The result is a far better film -- a movie that Presley fans on both sides of the Elvis stamp controversy are likely to enjoy for many of the same reasons.
What the film -- and the added footage in particular -- shows is an Elvis still fresh from his '68 comeback special. By this time, Presley has recognized where his talents chiefly lie: in performing and singing. He's abandoned acting, finally, and seems to have devoted himself to becoming a touring act. He's also found a considerable amount of fresh material in the last few years -- has in fact made some of his very best recordings, infinitely superior to the scrapple he turned out during what will become known as the "movie" decade.
Whatever fear possessed him when the musical landscape began to shift beneath his feet in the mid-'60s -- chiefly the result of the impact of the Beatles and the British Invasion -- seems to have made him a stronger act, and Elvis is the king of a new hybridized combination of Nashville country and Memphis R&B. He plays his early tunes and a lot of the newer stuff, a mix of Sun, RCA and Stax, impassioned, soulful and sweet.
Adds Schmidlin, "We found a man who was preparing for a new direction in his life, and when we see the film, we see someone who has a very, very positive way about the way he is going, and cannot foresee what is going to happen around the next corner. He's young -- 35 -- ready, and has a lot of hope. It's a lost moment in time before it's completely vanished from history in that he becomes a product of another environment."
In essence, he is revitalized, in control, but still nervous about Vegas, where he was shown the door as a youth, and where he is expected to stand alongside the Rat Pack, Louis Prima and so many more. This isn't the Louisiana Hayride, after all, or The Ed Sullivan Show. He's not a kid and he isn't playing for kids. When he enters the building, the International, he's professional show biz.
1970 was certainly a pivotal year for Elvis, and it isn't hard to project some sense of the inevitable in the documentary. The black leather Elvis wore in The Comeback Special was too hot, Elvis said, and so he shows a variety of strange, white, high-collared, open-to-the-waist outfits that seem rather tame today, but in those pre-glam/glitter times must have been something of a shock.
Early in That's the Way It Is, we see Elvis run his rehearsals, nervously, forcefully, making sure that his perfect pickup band is ready for anything he might throw at them, creating hand and musical cues. Presley allows them a lot of latitude, but one senses that he won't tolerate mistakes. Still, he's shaggy and having fun, mixing "Little Sister" with "Get Back."

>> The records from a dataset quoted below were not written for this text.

Hf3 N7 Ti4 (#71), strained +1.2% in shear between [100] and [010] by DFT (PBE) => density of states within about 0.4 eV of the Fermi level 0.390 states/eV per atom, energy relative to the unstrained cell 0.693 meV/atom, shear stress 1.751 GPa
Co1 Cu1 Sb6 (#31), ε = +4.5% along [010], all other strain components zero by r2SCAN+rVV10 => density of states within about 0.4 eV of the Fermi level 0.492 states/eV per atom
Al1 C4 Si1 Ti6 (#187) by r2SCAN meta-GGA (remark: doubtful: the average over energy may be far from the value at the Fermi level itself, and can even change the other way) => density of states within about 0.4 eV of the Fermi level 0.297 states/eV per atom
Ag3 Cu1 In8 (#21), ε_biax = -4.5% in the (001) plane, all other strains zero by r2SCAN meta-GGA (remark: doubtful) => density of states within about 0.4 eV of the Fermi level 0.278 states/eV per atom, energy relative to the unstrained cell 54.97 meV/atom
B7 In1 P8 (#25), P = 1.5 GPa by GFN1-xTB (tight binding) (remark: doubtful: it relaxed to a cell whose proportions differ from the given one's by over 8%) => density of states within about 0.4 eV of the Fermi level 0.103 states/eV per atom
TaW3S8 (Pmm2), +2% biaxial strain in the (010) plane, other dimensions held by PBE+D3(BJ) => density of states within about 0.4 eV of the Fermi level 0.212 states/eV per atom, energy relative to the unstrained cell 12.11 meV/atom, mean in-plane stress, positive in tension 5.396 GPa
ZrMoO4 (P21) by DFT (PBE) => density of states within about 0.4 eV of the Fermi level 0.415 states/eV per atom
Mo2 S5 Se3 Sn2 (#8) by rev-vdW-DF2 (remark: doubtful: the average over energy may be far from the value at the Fermi level itself, and can even change the other way) => density of states within about 0.4 eV of the Fermi level 0.466 states/eV per atom
Fe1 Pd2 Pt1 (#69), ferromagnetic (010) sheets with alternating magnetization by DFT (PBE) => density of states within about 0.4 eV of the Fermi level 1.064 states/eV per atom, largest spin moment on one atom 3.185 μB, energy relative to the ferromagnetic start 105.6 meV per Fe atom
Mn2 Te4 Zn1 (#227) by DFT (PBEsol) => density of states within about 0.4 eV of the Fermi level 0.446 states/eV per atom, spin polarisation near the Fermi level 50.77 %, largest spin moment on one atom 3.732 μB
Co8 Ge1 Si3 (#6) by DFT (PBEsol) => density of states within about 0.4 eV of the Fermi level 0.994 states/eV per atom, spin polarisation near the Fermi level -5.95 %, largest spin moment on one atom 0.329 μB
MnCoPd2 (Pmmm) by DFT-LDA => density of states within about 0.4 eV of the Fermi level 1.129 states/eV per atom, largest spin moment on one atom 3.281 μB
Mn1 Ni1 (#38) by r2SCAN meta-GGA => density of states within about 0.4 eV of the Fermi level 0.877 states/eV per atom, largest spin moment on one atom 3.229 μB
Se4 V1 Zr1 (#7), (001) in-plane biaxial strain of +0.8% by DFT-LDA => density of states within about 0.4 eV of the Fermi level 0.393 states/eV per atom, spin polarisation near the Fermi level 70.94 %, largest spin moment on one atom 1.474 μB, energy relative to the unstrained cell 0.976 meV/atom, mean in-plane stress, positive in tension 0.958 GPa
Cr1 Mo5 N8 Zr2 (#10), P = 9 GPa by r2SCAN meta-GGA => density of states within about 0.4 eV of the Fermi level 0.431 states/eV per atom
Ag5 Cu1 Sn6 (#164), (0001) in-plane biaxial strain of -1.5% by vdW-DF-cx => density of states within about 0.4 eV of the Fermi level 0.355 states/eV per atom, mean in-plane stress, positive in tension -1.948 GPa
C5 Ge1 Si4 Sn2 (#6), uniaxially strained by +1% along [100] by DFT-LDA => density of states within about 0.4 eV of the Fermi level 0.086 states/eV per atom
As2 Nb5 P4 Ta1 (#44), uniaxially strained by -1% along [001] by SCAN => density of states within about 0.4 eV of the Fermi level 0.225 states/eV per atom
C5 Si4 Ti2 (#166) by rVV10 => density of states within about 0.4 eV of the Fermi level 0.239 states/eV per atom
Nb1 S7 Se1 W3 (#156), ε = +1.6% along [11-20], all other strain components zero by optB88-vdW => density of states within about 0.4 eV of the Fermi level 0.204 states/eV per atom
Sn4C9Si3 (P3m1), at 2 GPa by DFT (PBE) => density of states within about 0.4 eV of the Fermi level 0.168 states/eV per atom
Al1 B7 Sb8 (#187) by PBE+D3(BJ) => density of states within about 0.4 eV of the Fermi level 0.318 states/eV per atom
Cd3 Mg1 S6 Sn2 (#99) by optB88-vdW (remark: doubtful) => density of states within about 0.4 eV of the Fermi level 0.126 states/eV per atom
Ba2CaNb3O9 (Cmmm), -1% uniaxial strain along [100] by DFT (PBE) => density of states within about 0.4 eV of the Fermi level 0.235 states/eV per atom
Re2Mo2S7Se (P3m1) by DFT-LDA => density of states within about 0.4 eV of the Fermi level 0.432 states/eV per atom
Si8C7Ge (Pm) by DFT (PBE) => density of states within about 0.4 eV of the Fermi level 0.073 states/eV per atom
C2 N4 Nb3 W3 (#8), ε_biax = +2.25% in the (001) plane, all other strains zero by r2SCAN meta-GGA => density of states within about 0.4 eV of the Fermi level 0.160 states/eV per atom, mean in-plane stress, positive in tension 17.32 GPa
Cr1 Nb1 S4 (#65), ferromagnetic order by DFT (PBE) => density of states within about 0.4 eV of the Fermi level 0.475 states/eV per atom, spin polarisation near the Fermi level 35.01 %, largest spin moment on one atom 2.197 μB
Mo1 Si8 W3 (#10) by optB86b-vdW => density of states within about 0.4 eV of the Fermi level 0.130 states/eV per atom
C4 Nb5 Ti1 W2 (#6), uniaxially strained by +0.8% along [001] by DFT (PBEsol) => density of states within about 0.4 eV of the Fermi level 0.432 states/eV per atom, energy relative to the unstrained cell 0.813 meV/atom, uniaxial stress, positive in tension 2.858 GPa
Ge7C (C2/m), +2.25% biaxial strain in the (001) plane, other dimensions held by DFT (PBEsol) => density of states within about 0.4 eV of the Fermi level 0.135 states/eV per atom, mean in-plane stress, positive in tension 4.061 GPa
CuZnO2 (R3m) by DFT (PBE) => density of states within about 0.4 eV of the Fermi level 0.662 states/eV per atom, energy relative to the P-4m2 order -17.35 meV/atom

Later in the film, we see the first stages of what would, a few short years later, become the Elvis/Liberace aesthetic -- which includes a red puffy shirt that would've sent Seinfeld screaming. The famed sideburns have returned and evidently learned to feed themselves. The additional footage in That's the Way It Is reveals all the clichés as well: the karate moves; the women fighting for the front of the stage so that Elvis might kiss them; the sweaty towels thrown into the audience.
Further back, in the booths and private tables, are stars ranging from Cary Grant to Sammy Davis Jr. The audiences from then on would become another kind of Memphis Mafia, another distorted reflection, as Elvis took the final turn in the river, becoming a showboat version of Conrad's Heart of Darkness. "I get so lonely, I could die."